Condensation is a possibility if you repeatedly take your camcorder in and out of your home or car. The problem occurs because warmer air holds more moisture than cold air. While it tends to be less humid at this time of year, indoor conditions, from breathing to boiling water can add moisture to warm air, raising the likelihood of condensation when the camera is brought inside. By sealing the camcorder inside a plastic bag and not removing it until it gets to room temperature, you will ensure no such problem occurs.
Several manufacturers make raincoats for video cameras. They are typically made of waterproof fabric with clear plastic windows for viewing important dials and readouts. Designed for rain, they can help a little if you plan to shoot in the cold for a short time. For days (and nights) when your shoot will take you out in the elements for longer periods of time, you will need more than a plastic cover.
A great way to keep the camcorder warm is to carry heat packs. These tissue-sized packets are air activated (take them out of the wrapper and they heat up). They can heat up to 130 degrees, and last six hours. Many sporting goods stores that supply hiking, hunting and mountaineering gear carry them. You can also find them on the Internet. When using these packets, place them near, but not against the camera. Manufacturers only rate most camcorders to work up to 104 degrees. Simply wrapping the heat pack in some paper should be enough to ensure its safe use.
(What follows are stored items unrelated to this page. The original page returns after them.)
Cu 2.719 4.898 30.251

A slab (Al32CrCu89O60, net moment 5.1 μB), relaxed in r2SCAN with the first 33 atoms held:
182
Lattice="8.8491 2.1896 0 -6.3208 6.5688 0 0 0 36.83" pbc="T T F"
Al 1.896 1.819 15.084
Al 6.302 2.927 15.069
Al -1.266 5.081 15.069
Al 3.181 6.208 15.069
Al -0.605 2.545 15.293
Al 3.775 3.622 15.293
Al -3.803 5.859 15.293
Al 0.632 6.928 15.314
O 2.903 0.744 16.211
O 0.462 1.484 16.211
O 2.323 3.228 16.211
O 4.885 2.6 16.274
O -0.275 4.017 16.274
O 6.787 4.305 16.273
O -2.702 4.812 16.273
O 4.131 5.099 16.273
O 3.607 7.599 16.274
O 7.2 1.836 16.356
O 1.787 5.976 16.356
O -0.77 6.404 16.356
Cu 5.689 5.469 17.374
Cu 0.541 5.309 17.663
Cu 2.08 7.659 17.663
Cu -0.724 7.817 17.663
Cu 7.022 3.241 17.867
Cu 3.093 5.428 17.867
Cu -1.898 5.547 17.867
Cu 0.682 1.07 17.967
Cu 3.152 1.141 17.967
Cu -0.692 3.242 17.968
Cu 1.855 3.245 17.967
Cu 4.423 3.349 17.968
Cu -4.363 5.435 17.968
O -3.735 4.314 6.508
O 4.147 5.717 7.128
O -0.13 6.001 7.248
O 0.676 1.38 7.349
O -0.786 3.372 7.271
O 3.117 3.19 7.37
O 1.284 5.568 7.413
O -4.468 6.933 7.356
O 0.824 8.277 7.447
O -1.952 2.454 7.48
O 4.544 2.61 7.471
O -2.952 5.08 7.491
Al 6.328 3.037 8.136
Al -1.272 4.922 8.248
Al 2.826 6.116 8.237
Al 2.046 1.94 8.292
Al 0.49 7.043 8.685
Al -0.566 2.433 8.817
Al -3.874 5.891 8.849
Al 3.879 3.592 8.96
O 0.989 2.909 9.516
O -2.223 6.16 9.512
O 2.163 7.232 9.508
O 5.417 4.006 9.584
O 2.778 4.837 9.556
O 4.499 6.568 9.645
O 5.853 1.597 9.669
O 3.261 2.117 9.691
O 7.696 3.217 9.65
O -1.608 3.738 9.664
O 0.093 5.466 9.653
O 1.494 0.49 9.772
Al -3.138 3.328 10.532
Al 1.253 4.403 10.528
Al -1.889 7.625 10.579
Al 2.51 8.734 10.557
Al 6.322 2.91 10.944
Al -1.233 5.104 10.944
Al 3.187 6.213 10.945
Al 1.891 1.798 11.013
O -2.186 2.271 11.833
O 4.815 2.453 11.842
O 2.251 3.376 11.803
O -0.086 4.032 11.836
O -2.764 4.653 11.818
O 4.327 5.121 11.806
O 1.668 5.742 11.808
O 1.155 8.399 11.837
O 0.367 1.36 11.85
O -0.918 6.633 11.856
O -3.247 7.305 11.861
O 3.487 7.732 11.85
Al -0.64 2.555 12.737
Al 3.795 3.646 12.732
Al -3.796 5.828 12.739
Al 0.637 6.923 12.738
Al 8.843 2.192 13.209
Al 1.269 4.367 13.194
Al 5.692 5.463 13.182
Al -1.899 7.655 13.216
O 3.371 2.294 14.022
O 0.75 2.865 14.023
O -1.606 3.583 14.046
O -4.197 4.47 14.042
O 2.825 4.699 14.036
O -4.758 6.869 14.025
O -1.065 1.185 14.052
O 5.17 3.974 14.05
O 0.236 5.565 14.07
O -2.396 6.143 14.057
O 2.011 7.26 14.078
O -0.345 7.956 14.079
Cu 0.632 6.927 19.704
Cu -1.929 2.523 19.896
Cu 5.695 2.531 19.9
Cu 8.22 2.515 19.904
Cu -3.122 4.722 19.897
Cu -0.62 4.751 19.899
Cu 1.867 4.752 19.904
Cu 4.419 4.779 19.898
Cu -1.869 6.947 19.904
Cu 3.143 6.931 19.9
Cu 0.619 2.537 19.977
Cu 3.158 2.566 19.978
Cu -4.408 6.922 19.978
Cu 6.945 1.794 21.935
Cu -0.614 6.195 21.936
Cu 1.883 6.208 21.936
Cu -0.646 1.797 21.988
Cu 1.895 1.814 22.023
Cu 4.423 1.812 21.99
Cu -1.888 3.991 21.961
Cu 0.632 4.004 21.991
Cu 3.151 4.022 21.989
Cu 5.672 4.001 21.961
Cu -5.691 6.193 21.99
Cu -3.141 6.19 21.988
Cu 4.429 6.207 21.962
Cu -0.634 3.265 24.046
Cu 4.414 3.269 24.046
Cu 6.945 3.262 24.021
Cu -4.427 5.465 24.046
Cu -1.894 5.461 24.021
Cu 0.627 5.464 24.022
Cu 3.151 5.465 24.022
Cu 5.683 5.459 24.026
Cu -0.633 7.647 24.022
Cu 1.888 7.646 24.022
Cu 0.63 1.08 24.063
Cu 3.154 1.083 24.062
Cu 1.89 3.268 24.063
Cu -1.905 2.529 26.09
Cu 0.625 2.518 26.147
Cu 3.136 2.544 26.145
Cu 5.706 2.548 26.088
Cu 8.227 2.51 26.085
Cu -3.162 4.728 26.088
Cu -0.662 4.74 26.088
Cu 1.858 4.722 26.085
Cu 4.411 4.729 26.089
Cu -4.417 6.926 26.146
Cu -1.89 6.942 26.084
Cu 0.625 6.914 26.087
Cu 3.152 6.888 26.086
Cu -0.705 1.691 28.133
Cu 4.471 1.902 28.13
Cu 0.504 3.993 28.133
Cu 3.085 4.099 28.133
Cu -5.64 6.079 28.13
Cu -3.046 6.184 28.129
Cu 6.991 1.772 28.166
Cu -1.902 3.929 28.163
Cu 5.62 4.016 28.163
Cu -0.642 6.239 28.166
Cu 1.836 6.153 28.165
Cu 4.467 6.216 28.163
Cr 1.884 1.803 28.567
Cu -0.085 0.21 30.245
Cu -0.496 2.724 30.243
Cu 6.338 2.916 30.205
Cu 3.891 3.399 30.237
Cu 1.504 4.3 30.244
Cu -1.282 5.087 30.204
Cu 5.683 5.448 30.201
Cu -4.042 5.833 30.237
Cu 3.157 6.153 30.202
Cu 0.624 6.912 30.206
Cu -2.065 7.445 30.241
Cu 1.894 1.795 30.952

A slab (Al32Cu90O60), relaxed in r2SCAN with the first 33 atoms held:
182
Lattice="8.8491 2.1896 0 -6.3208 6.5688 0 0 0 36.83" pbc="T T F"
Al 1.896 1.819 15.084
Al 6.302 2.927 15.069
Al -1.266 5.081 15.069
Al 3.181 6.208 15.069
Al -0.605 2.545 15.293
Al 3.775 3.622 15.293
Al -3.803 5.859 15.293
Al 0.632 6.928 15.314
O 2.903 0.744 16.211
O 0.462 1.484 16.211
O 2.323 3.228 16.211
O 4.885 2.6 16.274
O -0.275 4.017 16.274
O 6.787 4.305 16.273
O -2.702 4.812 16.273
O 4.131 5.099 16.273
O 3.607 7.599 16.274
O 7.2 1.836 16.356
O 1.787 5.976 16.356
O -0.77 6.404 16.356
Cu 5.689 5.469 17.374
Cu 0.541 5.309 17.663
Cu 2.08 7.659 17.663
Cu -0.724 7.817 17.663
Cu 7.022 3.241 17.867
Cu 3.093 5.428 17.867
Cu -1.898 5.547 17.867
Cu 0.682 1.07 17.967
Cu 3.152 1.141 17.967
Cu -0.692 3.242 17.968
Cu 1.855 3.245 17.967
Cu 4.423 3.349 17.968
Cu -4.363 5.435 17.968
O -3.718 4.334 6.498
O 4.138 5.764 7.091
O -0.111 5.979 7.245
O 0.677 1.385 7.349
O -0.789 3.369 7.272
O 3.117 3.211 7.376
O 1.299 5.551 7.427
O -4.463 6.942 7.357
O 0.825 8.275 7.449
O -1.96 2.461 7.487
O 4.543 2.614 7.468
O -2.944 5.09 7.489
Al 6.335 3.03 8.121
Al 2.84 6.123 8.248
Al 2.048 1.954 8.283
Al -1.262 4.922 8.252
Al 0.494 7.05 8.675
Al -0.567 2.43 8.819
Al -3.872 5.898 8.849
Al 3.883 3.585 8.968
O 0.989 2.91 9.516
O -2.222 6.159 9.515
O 2.163 7.228 9.519
O 5.42 4.006 9.583
O 2.784 4.835 9.562
O 4.498 6.565 9.631
O 5.855 1.594 9.674
O 3.26 2.112 9.69
O 7.698 3.22 9.66
O -1.606 3.739 9.665
O 0.093 5.467 9.654
O 1.492 0.487 9.776
Al -3.138 3.328 10.53
Al 1.254 4.404 10.527
Al -1.887 7.624 10.58
Al 2.509 8.733 10.559
Al 6.323 2.909 10.941
Al -1.232 5.105 10.945
Al 3.184 6.213 10.945
Al 1.89 1.796 11.012
O -2.187 2.271 11.835
O 4.815 2.453 11.843
O 2.251 3.375 11.804
O -0.086 4.031 11.837
O -2.766 4.653 11.816
O 4.327 5.122 11.806
O 1.668 5.741 11.812
O 1.156 8.4 11.842
O 0.368 1.359 11.855
O -0.919 6.632 11.86
O -3.247 7.306 11.862
O 3.488 7.73 11.853
Al -0.641 2.555 12.737
Al 3.795 3.647 12.731
Al -3.796 5.828 12.739
Al 0.637 6.923 12.738
Al 8.843 2.192 13.208
Al 1.269 4.367 13.193
Al 5.692 5.463 13.181
Al -1.899 7.656 13.215
O 3.371 2.294 14.024
O 0.75 2.866 14.025
O -1.606 3.583 14.047
O -4.197 4.47 14.043
O 2.824 4.699 14.038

An old down coat wrapped around the unit is another good idea. A few spring clamps hold it in place, and make for easy removal during tape changes. With a down wrap and a few well-placed heat packs, a video camera should stay warm and function smoothly all day.
Some production case manufacturers sell covers specifically to protect cameras from the cold, which could be quite useful if you have plans for some lengthy shoots during the winter months and have some money to invest. Some units also contain strategically located pockets, which are designed to hold heat packs. These cases typically sport two hand openings at the lens, with cotton cuffs for a tight and warm seal. So, your hands stay as warm as your camcorder. But before you pack for that trip to Alaska, let’s consider protecting your batteries, your tapes and you.
Protecting Batteries and Tapes
Warm batteries are happy batteries. Batteries are designed to function best at room temperature. In the cold, they will last far less time. So pack extra batteries, but don’t give up on them if they appear to run out. They may work fine when warmed back up.
You may encounter an occasional problem where a cold battery will only power your video camera for five minutes (or less) and then fail. A battery’s low power capacity could be the cause. To make sure your batteries are best suited for your unit, look at their rated capacities, in watt hours. The number should be at least twice the power rating, in watts, of your equipment. You won’t need to dispose of your lower-capacity batteries. Just keep them as backups.
Fortunately, you should be able to keep your batteries warm, and your shooting day extended. For an inexpensive method, store them in insulated soda can or sandwich coolers, sold in many discount stores. Secure a heat pack to the interior and cover it to protect the batteries from direct exposure to the high temperature. Some of these cases have Mylar (it will look shiny and silver) interiors, which better reflect the heat inside the cases. Simply put in a new heat pack every six hours, and your batteries will be ready to go.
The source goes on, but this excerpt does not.